There’s also no clause barring a strike by hourly workers amid this fall’s national contract talks with the United Auto Workers — a by-product of the taxpayer-financed bailout that GM and Chrysler retain until 2015.

So Ford did, for a time, take advantage of its self-reliant strength for a time in an ad campaign featuring “real people” explaining their decision to buy Ford cars and trucks. In the video, below, a customer named “Chris” says he “wasn’t going to buy another car that was bailed out by our government,” according the ad, launched in early September.

“I was going to buy from a manufacturer that’s standing on their own: win, lose, or draw. That’s what America is about is taking the chance to succeed and understanding when you fail that you gotta’ pick yourself up and go back to work,” Chris says.

However, Ford pulled the ad after individuals inside the White House questioned whether the copy was publicly denigrating the controversial bailout policy CEO Alan Mulally repeatedly supported in the past few years. The questions included whether the campaign takes an unnecessary poke at its Detroit rivals and suggests that Ford no longer supports the Obama administration bailouts it backed in public statements and sworn congressional testimony, reported The Detroit News.

The ad came under fire earlier this month when various media outlets began to point out Ford’s apparent hypocrisy.

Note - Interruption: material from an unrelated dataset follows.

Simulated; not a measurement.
{"formula": "Ga4AsP3", "space_group": "P-43m", "property": "Seebeck coefficient against doping and temperature", "of": {"carriers": "electrons"}, "method": {"name": "Boltzmann equation at a constant relaxation time, on r²SCAN's bands with spin–orbit coupling", "program": "The DFT code and BoltzTraP2 26.3.1"}, "notes": ["BoltzTraP2 interpolated the bands from 157 k-points that symmetry leaves distinct, and misses further points near the edges by about 1 meV.", "Each mass is that of one parabolic band with as many electrons and the same conductivity or Seebeck coefficient.", "While one sign of carrier conducts, the coefficient depends on how the relaxation time changes with energy, and not on its length. The second set of values has scattering in proportion to the density of states, which in doped crystals missed measurements by more, nearly always falling short, and sometimes had the wrong sign.", "Doping only moves the Fermi level in the static crystal's bands, which is crude at 10²¹ per cm³. Phonon drag and polarons are left out, and whether the crystal can be so doped or so heated isn't calculated.", "The remaining notes are on the crystal's structure and ground state.", "The gap in r²SCAN is typically 20 to 30% too narrow, by our tests."], "caution": "Some of these results are doubtful; see the notes after them.", "structure": {"cell": {"a": 5.505}, "sites": [["Ga", "4e", 0.2542, 0.2542, 0.2542], ["As", "1a", 0, 0, 0], ["P", "3c", 0, 0.5, 0.5]], "relaxed_in": "r²SCAN", "starting_structure": "an ordered model of a disordered alloy, made by putting other elements into a structure from the Materials Project or the Crystallography Open Database and relaxing it with the learned potential PET-OMat"}, "values": {"net_doping_per_cm3": [1e+18, 1e+19, 1e+20, 1e+21], "seebeck_coefficient_microvolt_per_K": {"300 K": [-356, -174, -83, -59], "600 K": [-500, -312, -185, -109], "900 K": [-629, -436, -273, -149]}, "seebeck_coefficient_with_scattering_by_density_of_states_microvolt_per_K": {"300 K": [-289, -112, -14, -21], "600 K": [-389, -198, -59, -45], "900 K": [-467, -273, -114, -67]}, "conductivity_over_relaxation_time_1e18_per_ohm_m_s": {"300 K": [0.072, 0.68, 4.9, 62], "600 K": [0.059, 0.58, 5.2, 62], "900 K": [0.057, 0.56, 5.5, 62]}, "undoped_seebeck_coefficient_microvolt_per_K": {"900 K": 32}, "undoped_seebeck_coefficient_with_scattering_by_density_of_states_microvolt_per_K": {"900 K": -408}, "undoped_conductivity_over_relaxation_time_1e18_per_ohm_m_s": {"900 K": 0.00049}, "undoped_carriers_of_each_sign_per_cm3": {"900 K": 4300000000000000.0}, "fermi_level_above_the_conduction_band_bottom_eV": {"300 K": [-0.04, 0.03, 0.17, 0.42], "600 K": [-0.15, -0.02, 0.14, 0.4], "900 K": [-0.3, -0.12, 0.09, 0.38]}, "conductivity_mass_in_electron_masses": {"300 K": [0.39, 0.42, 0.57, 0.46], "600 K": [0.47, 0.49, 0.54, 0.46], "900 K": [0.5, 0.5, 0.51, 0.45]}, "seebeck_mass_in_electron_masses": {"300 K": [0.34, 0.36, 0.63, 2.0], "600 K": [0.52, 0.56, 0.91, 2.0], "900 K": [0.95, 0.99, 1.3, 2.0]}, "highest_power_factor_over_relaxation_time_1e10_W_per_m_K2_s": {"300 K": 21, "600 K": 73, "900 K": 140}, "doping_at_that_power_factor_per_cm3": {"300 K": 1e+21, "600 K": 1e+21, "900 K": 1e+21}, "seebeck_coefficient_at_that_power_factor_microvolt_per_K": {"300 K": -59, "600 K": -109, "900 K": -149}, "with_a_coefficient_of_at_least_100_microvolt_per_K": {"highest_power_factor_over_relaxation_time_1e10_W_per_m_K2_s": {"300 K": 2.3}, "doping_at_that_power_factor_per_cm3": {"300 K": 4e+19}, "seebeck_coefficient_at_that_power_factor_microvolt_per_K": {"300 K": -100}}, "gap_of_these_bands_eV": 1.52}, "ground_state": {"method": "r²SCAN", "program": "dft", "energy_above_hull_meV_per_atom": 6, "magnetic_order": "none"}, "notes_on_the_results": {"notes": ["The bands have a gap of 1.52 eV, against a gap of 1.57 eV without spin–orbit coupling.", "Within 0.3 eV of their bottom, the conduction bands have minima at Γ (one valley), at R (one valley, 0.26 eV higher) and at R (one valley, shared by 3 bands, 0.28 eV higher). Valleys with a barrier of under 15 meV between them count as one.", "The undoped values hang on the gap, and the coefficient above all on the assumption that electrons and holes have the same relaxation time. At 900 K the two sets disagree even in its sign, so the bands alone don't settle it. At 900 K they hold only for a perfect crystal, since a real one's defects can outnumber so few carriers. At 300 and 600 K the gap is too wide for the sums to give them.", "The highest power factor is sought among the dopings of 10¹⁷ to 10²¹ per cm³ that give the coefficient the carriers' own sign, and leave the Fermi level within 0.5 eV of the gap. At 300, 600 and 900 K it is still rising at one of those limits. At 300 K its coefficient is under 100 μV/K in size, so the carriers' own conduction of heat would leave a poor thermoelectric."], "on_the_method": {"known_error": "In our only tests with gaps over 1 eV in r²SCAN, on three oxides and TiCoSb, whose gaps reach 2.2 eV, it fell short of all 14 measured coefficients, typically by a third."}}, "run_times": {"this_property": ["r²SCAN+SOC single point with band energies, 2 runs (8 atoms, 54 k-points): 18 s (bands at 16 k-points) and 24 s (bands at 19 k-points) on 4 vCPUs (AMD EPYC).", "r²SCAN+SOC single point with band energies, 2 runs (8 atoms, 54 k-points): 18 s (bands at 74 k-points) and 19 s (bands at 80 k-points) on 16 vCPUs (AMD EPYC).", "BoltzTraP2, band interpolation and Boltzmann transport (8 atoms, 20 bands, 157 irreducible k-points): 18 s on 4 vCPUs (AMD EPYC).", "BoltzTraP2, band interpolation and search for valleys (8 atoms, 20 bands, 157 irreducible k-points): 18 s on 4 vCPUs (AMD EPYC).", "Together these used 15 vCPU-minutes."]}}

The automaker is not commenting on the decision to pull the ad, but Daniel Howes of The Detroit News reports that “individuals within the White House” called Ford and questioned whether the spot criticized the policy Mulally had repeatedly supported.

An industry source said the White House did not pressure Ford to remove the ad, but Howes suggested it was pulled in response to the call, an assertion the White House again denied.

RBR-TVBR observation: Whether or not the White House questioned the ads’ hypocrisy is probably not the question here. It does seem a bit petty to beat up on GM and Chrysler—implied or not. It may have been right, it may have been wrong, but a lot of jobs were potentially saved and the money has been paid back. Ford may have gained some customers with the campaign, but was right to quickly pull the effort, before a GM campaign began with Mulally on video supporting the bailouts. In this case, Ford should stick to what it does best in its ads—making great cars and trucks.